Action item:
Decide whether each statement below agrees with the note on Bernstein's NFS machine. Answer yes or no, and quote the words from the note that decide it.
1. The cost that Bernstein's methods aim to reduce is defined as space times time.
2. Sieving E^2 values over a factor base of size B takes roughly B^2 space.
3. Setting the work of the two phases equal gives a work factor of L^2.883.

Passage to read:
• • • • •
Bernstein's NFS machine

Sat Mar 2 15:20:26 EST 2002

More analysis of Dan Bernstein's factoring machine from
http://cr.yp.to/papers.html#nfscircuit.

The NFS algorithm has two phases.  The first searches for coefficients
(a,b) from some interval which are relatively prime and which satisfy
two smoothness bounds.  The smoothness is with respect to a factor base
consisting of all primes less than some bound.  (Actually there may be
two or more bounds used for different tests, but that complication will
be ignored here.)  Each success produces one relation and will be one
row of a matrix whose columns correspond to the primes in the factor
base.

Once enough relations are collected (more rows than columns) the second
phase begins.  This involves looking for linear dependencies among the
rows of the matrix, where the math is in GF(2).  Once a dependency is
found, the corresponding rows can be combined to produce a value with
two different square roots, which with good probability will lead to
a factorization of n.

Dan Bernstein proposes methods to significantly reduce the cost (defined
as space times time) of both phases.

L is defined as exp(log(n)^(1/3) * log(log(n))^(2/3)), where n is the
number to be factored.  It is a key parameter for the work cost of the
NFS class of algorithms.

    n      L
-------------
 2^512   2^33
 2^1024  2^45
 2^1536  2^54
 2^2048  2^61

Let E represent the bound on the (a,b) coefficient values which are
searched.  Then E^2 values will be checked for relative primality and
smoothness.  Let B represent the bounds on the factor base.  A smooth
value is one for which all of its factors are less than B.

In previous work, sieving is used to test for smoothness, which is in
part where the Number Field Sieve algorithm gets its name.  Sieving
E^2 values over a factor base of size B takes roughly E^2 log log B
time and B space.  We will ignore the log log B factor and just say
E^2 and B space, for a total work factor of B*E^2.

With a factor base of size B, roughly B relations have to be found.
Then a sparse B by B matrix must be solved in the second phase.
Using conventional algorithms this solution takes roughly B^2 work on
a machine that has B space.  The total work factor is B^3.

For optimum balance, the work factor of these two phases is set equal,
giving B^3 = B*E^2, or B=E.  It is also necessary that E be large
enough to produce at least B relations.  This leads to the solution
E = B = L^0.961.  The corresponding work factor is this value cubed,
or L^2.883.  (Dan Bernstein gives a slightly lower figure due to an
improvement by Don Coppersmith.)
• • • • •
Collected data:
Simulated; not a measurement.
{"property": "core-level binding energies and their shifts (XPS)", "surface": "bare anatase TiO₂(101)", "species": "MoF6 (molybdenum hexafluoride), after a reaction on the surface. It is split into F5Mo (bonded to the surface's O and Ti) and F (bonded to the surface's Ti). Within the adsorbate 1 Mo–F bond opened. Within the slab 1 Ti–O bond opened.", "structure_from": "r²SCAN+rVV10 in our DFT code relaxed it, after a search with a learned potential. That search was for the whole adsorbate and met this product on the way, so other products may lie lower, and the barrier to it wasn't calculated. In that functional it lies at -2.15 eV from the clean slab and the free adsorbate.", "series": ["Core levels of the products of the adsorption of compounds of Mo on bare anatase TiO₂(101), changing the ligands", "Core levels of the products of the adsorption of MoF6 on bare oxides, changing the oxide"], "slab": "The slab was cut from the bulk crystal, with 4 corrugated layers, of which the lowest is held. Its back is bare and relaxed. Here its cell has 96 O, 48 Ti, Mo and 6 F in all, on 1.16 nm², which makes 0.86 of the added species per nm².", "definition": "A binding energy is the energy that takes one electron out of that atom's core shell, with the other electrons relaxed and the nuclei held, as in the main line of an X-ray photoelectron spectrum (XPS). It counts from the clean face's vacuum level, with the substrate's own lines held where they are on the clean face, as spectra are aligned in practice. A measured spectrum counts from the sample's Fermi level, and so lies several eV lower, so it's the distances between the lines here, the substrate's included, that compare with one. A shift is this line less the other, so that a positive one is a higher binding energy. Its initial-state part is the change in the depth of the shell's Kohn–Sham level without a hole, and its final-state part is the rest, which is negative where the hole is better screened. Satellites, multiplets and vibrations are left out.", "method": "Plane-wave PAW DFT in VASP 6.6.1, in r²SCAN, HSE06 and PBEsol, all on that one structure, with a cutoff of 450 eV, real-space projectors, Gaussian smearing of 0.05 eV, the Γ point, and the Coulomb kernel cut off across the vacuum. The PAW files are O, Ti_sv, Mo_sv and F. Each energy is the difference of two self-consistent total energies, with and without the hole (ΔSCF). The hole is spherical and has no spin, and the rest of the core is frozen. The runs have no spin. The electron leaves the slab. Our own classical correction turns the thin slab, with a hole in every cell, into a thick solid with one hole. It treats the hole as a charge in a layered dielectric (after Komsa and Pasquarello, Phys. Rev. Lett. 110, 095505, 2013), whose permittivity is the slab's own answer to a field in r²SCAN. With a hole the bands' fillings are held, with few or no empty bands, so VASP's warnings of too few bands and of their order are expected. The energy is minimised until a step gains under 3 meV, or for at most 16 steps (twice, if those still gain over 30), in PBEsol from the ground state's orbitals, and then in each other functional from the last one's. That aims at the state which grows out of the ground state, though where the hole pulls an empty level down, electrons can drift into it. Charges are Bader's, from critic2, and count the hole's own. They're only a rough guide to a shift, since a hole makes its atom's basin swell, and the border between two atoms of one element moves easily. So a species' gain of Bader electrons overstates what the hole draws from the slab, most of all where its atom is bonded to the surface. A bond here is a distance within about 0.4 Å of the sum of two covalent radii.", "scale": "", "known_errors": "Our lab check was on OH, water and small molecules on oxides, half of them on TiO₂, and OH on GaN. r²SCAN missed 14 measured shifts between two lines of one element in one sample by 0.30 eV on average, or 11% of their mean size (HSE06 by 0.31 eV and PBEsol by 0.29 eV), and by 1.1 at most, and had the right sign in 14 of the 14 of 0.2 eV or more. It missed 5 distances between lines of unlike elements by 0.28 eV on average, or 0.14% (HSE06 by 0.23 eV and PBEsol by 0.45 eV), and by 0.5 at most. That met our own marks. It had no case like this one, with such a species on this sort of substrate, so these values' errors may be larger. A transition metal's own line in a compound is less sure: r²SCAN missed 6 measured shifts of Ti, Cr, Fe and Co between gases by 0.45 eV on average, or 18% (HSE06 by 0.30 eV). The scale of Mo and Ti is set in a metallic crystal, and carries over to other materials less well. On such scales r²SCAN's binding energies of gases were off from measurements by -0.1 to +0.1 eV for Sn, -1.2 to -0.3 eV for Ti, -1.1 to -0.3 eV for Cr, +0.3 to +0.4 eV for Fe and +0.2 to +0.9 eV for Co (at most 0.3%), and no other element was tested. A distance between such a line and another element's has that error too,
• • • • •
Task answer:
1. Yes: "the cost (defined as space times time)"
2. No: "takes roughly E^2 log log B time and B space"
3. Yes: "The corresponding work factor is this value cubed, or L^2.883."